> PROBLEM TO SOLVE
List, in order of first appearance and without repeats, the names that stand alone on a line in square brackets in the forum thread on floating-point comparison below.

> SOURCE TEXT
· · · · ·
1. Others have explained why comparing floating point numbers for
equality is almost always a problem.

2. It is traditional to use an integer variable in a DO loop, then
generate U or X or whatever from that.

For example

integer i
real u

do i=0,200
u=i/10.0
...
if(i == 14) print *,'OK'
...
end do

3. There are several advanatage to this approach.

a. calculating U = U0 + i * delta_U or U = U0 + (i-1) * delta_U
avoids accumulating errors unlike

U=U0
do

U=U + delta U
if ( ) exit
end do

b. It is easy to construct an array as a look-up table of values for
later use instead of re-computing them.

real aqz(100)
integer i
real x,x0,delta_x

do i=1,100
x=x0 + (i-1)*delta_x
aqz(i) = <some complicated function of x>
end do
....

given an X, finding which aqz()[s] to use for interpolation is easy!

--- e

[Paul van Delst]

Gordon Sande wrote:

> The problem is that 0.1d0 is a notational fiction

I really like that phrase to refer to the issue of finite precision computation. Succinct
and imbibed with some mild shock value to make one think about the underlying mechanism(s).

cheers,

paulv

[Gib Bogle]

Imbued, unless you've been drinking. ;-)

[Paul van Delst]

Oops, yes. A, uh, Lagerian slip? I could go for a cold one right now. :o)

cheers,

paulv

[Arjen Markus]

> Arjen- Tekst uit oorspronkelijk bericht niet weergeven -
>
> - Tekst uit oorspronkelijk bericht weergeven -

Actually, it is easier than what I wrote:

if ( abs(u-1.4D0) < 0.05D0 ) ...

where 0.05 is half the step (0.1).

u can not assume a value further off the intended value than 1/2 the
step,
unless you accumulate a lot of rounding errors. (It is a trick that is
especially useful if you need to compare u to zero: epsilon would be
tricky to use in that region!)

And read all the other postings for a better understanding too ;)

Regards,

Arjen

[robin]

"Ron Shepard" <ron-s...@NOSPAM.comcast.net> wrote in message
news:ron-shepard-4B09...@forte.easynews.com...

> In article
> <bd511e22-1b33-4f3c...@j39g2000yqn.googlegroups.com>,
> Fatemeh <fateme....@gmail.com> wrote:
>
> > u=0.D0
> >
> > do while (u.lt.20.D0)
> > .

> > print*,u, y
> > if (u==1.4D0) print*,"ok"
> > .

Definitely not. This multiplies the error in 0.1 by iter,
and as iter approaches 199, you have multiplied this
error by 199.
A sure way to minimise the error is to divide by 10.
Thus,
u = iter/10.0d0
has a small error, while iter*0.1d0 has a large error.

> ...
> enddo
>
> (I suggest also that you parameterize your double precision constant
> with a real type, 0.1_dp, but this is a separate issue.)
>
> With this loop, there is still a little error associated with each
> value of u, but it is only a local error (i.e. probably no more than
> the last bit only),

The error is magnified as u increases in value.
· · · · ·
> ENTRIES SUPPLIED
According to MACE-MPA-0+D3(BJ) (machine-learned potential), SnPbLa2O6 (No. 148) (+2% biaxial strain in the (0001) plane, other dimensions held) has an energy relative to the unstrained cell of 10.88 meV/atom and a mean in-plane stress, positive in tension of 5.153 GPa.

DFT results

SnGe5N8 (R-3m), (11-20) biaxial strain, ε = -1.6% by PBE+D3(BJ) (remark: doubtful) => hole effective mass (harmonic mean over directions) 1.000 m₀
ZnSiO3 (Ibam), started as C2/c by DFT (LDA) => heat of formation -2.44 eV/atom; vs lab value: ZnSiO3 (phase not stated): formation enthalpy = -294.6 kcal/mol, or -2.555 eV/atom (298 K)
L12 PtFe3 (Pm-3m), (001) biaxial strain, ε = -1.2% by DFT (PBEsol) => net magnetic moment μ 2.04 μ_B/atom; vs lab value: unstrained PtFe3 (Cu3Au type, Pm-3m): saturation moment per atom = 2.24 μB (0 K, ordered state)
PtSnS3Se (P3m1) by vdW-DF-C09 (remark: without LO-TO splitting) => ω_max(Γ) 328 cm^-1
Ga7As4Sb3 in R3, on the lattice of In7As4Sb3 by DFT (r2SCAN) -> mean distance to the closest neighbouring atom 2.674 Å, ⟨d_NN⟩ (Ga site, 4-fold coordination) 2.730 Å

First-principles data

compound, system, functional, remark, segregation energy from a substitutional site in bulk CuAl2 (negative if bound) (most stable site) [eV]
S substituting for Al at the (101)[010] symmetric tilt grain boundary in θ-CuAl2, one solute atom per 0.92 nm², DFT (r2SCAN), not checked against measurements; a lower structure of the clean boundary exists, -0.46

compound, system, functional, remark, result
"hydroxylated α-cristobalite SiO₂(101) (single silanols, 4.9 OH/nm²)", "Si atom (in C3H9O3Si; bonded to 3 C, and to O of the surface) of the adsorbed product of the step O-SiMe3* + O3 → O-SiMe2(CH2-OOOH)* (earlier: SiMe3(NMe2) binds at O-H and loses NMe2 as HNMe2), at a coverage of 0.61/nm²", HSE06 ΔSCF on r²SCAN+rVV10 geometries, not checked against measurements; the product may have lower forms, core-level Si 2p3/2 binding-energy shift (relative to Si bonded to N and 3 C in gaseous SiMe3(NMe2)) 0.86 eV
"Ir(111), with a quarter layer of O in fcc hollows (2×2)", "Si atom (bonded to 2 H, and to O and Ir of the surface) of intact adsorbed SiH2, coverage 0.98 per nm²", r²SCAN ΔSCF on r²SCAN+rVV10 geometries, "not checked against measurements; at best metastable, as a reacted form is lower; a bond of the surface opens", "core-level Si 2p3/2 binding-energy shift (relative to Si bonded to 2 H in gaseous SiH2, after adding the adsorbate-free surface's work function) -3.13 eV; initial-state part of the Si 2p3/2 shift (relative to Si bonded to 2 H in gaseous SiH2, after adding the adsorbate-free surface's work function) 0.48 eV; final-state (screening) part of the Si 2p3/2 shift (relative to Si bonded to 2 H in gaseous SiH2, after adding the adsorbate-free surface's work function) -3.61 eV"
"p(2×1)-O/Mo(110) (0.5 ML, threefold hollow)", "Si atom (in C3H7Cl2Si; bonded to C and 2 Cl, and to O of the surface) of reacted Si(nPr)Cl3 (split into C3H7Cl2Si (on O) and Cl (on Mo)), at a coverage of 0.89/nm²", r²SCAN ΔSCF on r²SCAN+rVV10 geometries, not checked against measurements; other products may be lower, "core-level Si 2p3/2 binding-energy shift (relative to Si bonded to C and 3 Cl in gaseous Si(nPr)Cl3, after adding the adsorbate-free surface's work function) -1.20 eV; initial-state part of the Si 2p3/2 shift (relative to Si bonded to C and 3 Cl in gaseous Si(nPr)Cl3, after adding the adsorbate-free surface's work function) 0.50 eV; final-state (screening) part of the Si 2p3/2 shift (relative to Si bonded to C and 3 Cl in gaseous Si(nPr)Cl3, after adding the adsorbate-free surface's work function) -1.70 eV"
"NiSi(010) (clean surface, Pnma indexing, b = shortest axis)", "Si atom (bonded to 3 C and N) of intact adsorbed SiMe3(NMe2), at a coverage of 0.89/nm²", RPBE ΔSCF on r²SCAN+rVV10 geometries, "not checked against measurements; the thin slab distorts; the surface is metastable, as it has a lower form; the hole is probably overscreened in this small cell", "core-level Si 2p3/2 binding-energy shift (relative to Si bonded to N and 3 C in gaseous SiMe3(NMe2), after adding the adsorbate-free surface's work function) 0.47 eV"
bare α-Al2O3(0001), "Si atom (in C4H12NSi; bonded to 2 C and N, and to O of the surface) of the adsorbed product of the step SiMe2(NMe2)2 → SiMe2(NMe2)* + NMe2*, coverage 0.73 per nm²", PBEsol ΔSCF on r²SCAN+rVV10 geometries, not checked against measurements; the product may have lower forms, core-level Si 2p3/2 binding-energy shift (relative to Si bonded to 2 N and 2 C in gaseous SiMe2(NMe2)2) 0.68 eV
uncovered (0001) face of ruthenium, "Si atom (bonded to F and 3 C) of intact adsorbed SiMe3F, at a coverage of 0.99/nm²", RPBE ΔSCF on r²SCAN+rVV10 geometries, "not checked against measurements; at best metastable, as a reacted form is lower; the hole is probably overscreened in this small cell", "core-level Si 2p3/2 binding-energy shift (relative to Si bonded to F and 3 C in gaseous SiMe3F, after adding the adsorbate-free surface's work function) -0.60 eV"
hydroxylated monoclinic HfO₂ (-111) facet with 2.3 terminal OH and 2.3 μ-OH groups per nm², "Si atom (bonded to 3 Cl and Si, and to 2 O of the surface) of intact adsorbed Si2Cl6, at a coverage of 0.76/nm²", r²SCAN ΔSCF on r²SCAN+rVV10 geometries, "not checked against measurements; partly dissociated, with a bond stretched by over 18%; at best metastable, as a reacted form is lower", core-level Si 2p3/2 binding-energy shift (relative to Si bonded to 3 Cl and Si in gaseous Si2Cl6) -1.92 eV; initial-state part of the Si 2p3/2 shift (relative to Si bonded to 3 Cl and Si in gaseous Si2Cl6) -0.71 eV; final-state (screening) part of the Si 2p3/2 shift (relative to Si bonded to 3 Cl and Si in gaseous Si2Cl6) -1.21 eV
clean Si(100)-p(2×2) with buckled dimers, "Si atom (in Cl5Si2; bonded to 2 Cl and Si, and to Si of the surface) of reacted Si2Cl6 (split into Cl5Si2 (on Si) and Cl (on Si)), at a coverage of 0.85/nm²", r²SCAN ΔSCF on r²SCAN+rVV10 geometries, not checked against measurements; other products may be lower, core-level Si 2p3/2 binding-energy shift (relative to Si bonded to 3 Cl and Si in gaseous Si2Cl6) -2.45 eV; initial-state part of the Si 2p3/2 shift (relative to Si bonded to 3 Cl and Si in gaseous Si2Cl6) -0.53 eV; final-state (screening) part of the Si 2p3/2 shift (relative to Si bonded to 3 Cl and Si in gaseous Si2Cl6) -1.92 eV
(-111)-oriented monoclinic ZrO₂ after surface hydroxylation (4.5 × 10¹⁴ OH/cm² in bridging sites), "Si atom (in C3H9Si; bonded to 3 C, and to O of the surface) of reacted SiMe3Cl (split into C3H9Si (on O) and Cl (on Zr)), at a coverage of 0.75/nm²", r²SCAN ΔSCF on r²SCAN+rVV10 geometries, not checked against measurements; other products may be lower, core-level Si 2p3/2 binding-energy shift (relative to Si bonded to 3 C and Cl in gaseous SiMe3Cl) -0.91 eV; initial-state part of the Si 2p3/2 shift (relative to Si bonded to 3 C and Cl in gaseous SiMe3Cl) 0.05 eV; final-state (screening) part of the Si 2p3/2 shift (relative to Si bonded to 3 C and Cl in gaseous SiMe3Cl) -0.96 eV
β-Si3N4(0001) with 6.0 NH2 and 6.0 NH per nm², "Si atom (in Cl5Si2; bonded to 3 Cl and Si) of the adsorbed product of the step N-H* + Si2Cl6 → N-Si(SiCl3)Cl2* + HCl (SiCl3 = trichlorosilyl), coverage 0.67 per nm²", PBEsol ΔSCF on r²SCAN+rVV10 geometries, not checked against measurements; the product may have lower forms, core-level Si 2p3/2 binding-energy shift (relative to Si bonded to 3 Cl and Si in gaseous Si2Cl6) -1.78 eV
bare amorphous InGaZnO4, "Si atom (bonded to 3 C and Cl) of intact adsorbed SiMe3Cl, coverage 0.86 per nm²", PBEsol ΔSCF on r²SCAN+rVV10 geometries, "not checked against measurements; one small patch, and a learned potential made the glass; at best metastable, as a reacted form is lower", core-level Si 2p3/2 binding-energy shift (relative to Si bonded to 3 C and Cl in gaseous SiMe3Cl) 0.45 eV
bare RuAl(110), "Si atom (bonded to 2 C and 2 Cl) of intact adsorbed SiMe2Cl2, coverage 1.00 per nm²", PBEsol ΔSCF on r²SCAN+rVV10 geometries, "not checked against measurements; at best metastable, as a reacted form is lower", "core-level Si 2p3/2 binding-energy shift (relative to Si bonded to 2 C and 2 Cl in gaseous SiMe2Cl2, after adding the adsorbate-free surface's work function) -1.00 eV"
bare Rh(111), "Si atom (in SiH; bonded to H, and to 3 Rh of the surface) of reacted SiH4 (split into SiH (on Rh) and 3 × H (on Rh)), coverage 1.01 per nm²", r²SCAN ΔSCF on r²SCAN+rVV10 geometries, not checked against measurements; other products may be lower, "core-level Si 2p3/2 binding-energy shift (relative to Si bonded to 4 H in gaseous SiH4, after adding the adsorbate-free surface's work function) -2.87 eV; initial-state part of the Si 2p3/2 shift (relative to Si bonded to 4 H in gaseous SiH4, after adding the adsorbate-free surface's work function) 1.17 eV; final-state (screening) part of the Si 2p3/2 shift (relative to Si bonded to 4 H in gaseous SiH4, after adding the adsorbate-free surface's work function) -4.04 eV"
"distorted, bare (100) slab of cubic TaN", "Si atom (in Cl2HSi; bonded to H and 2 Cl, and to Ta of the surface) of reacted SiHCl3 (split into Cl2HSi (on Ta) and Cl (on Ta)), at a coverage of 0.65/nm²", PBEsol ΔSCF on r²SCAN+rVV10 geometries, "not checked against measurements; the thin slab distorts; the surface is metastable, as it has a lower form; the slab is probably too thin, so it may be 0.4 eV off; other products may be lower", "core-level Si 2p3/2 binding-energy shift (relative to Si bonded to H and 3 Cl in gaseous SiHCl3, after adding the adsorbate-free surface's work function) -4.50 eV"
"(111)-oriented CoSi₂ with a bare surface ending in the atomic planes Si, Co, Si", "Si atom (bonded to 3 H and N) of intact adsorbed SiH3(NEt2), at a coverage of 0.91/nm²", PBEsol ΔSCF on r²SCAN+rVV10 geometries, "not checked against measurements; at best metastable, as a reacted form is lower", "core-level Si 2p3/2 binding-energy shift (relative to Si bonded to 3 H and N in gaseous SiH3(NEt2), after adding the adsorbate-free surface's work function) -0.21 eV"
· · · · ·
> YOUR SOLUTION
Paul van Delst, Gib Bogle, Arjen Markus, robin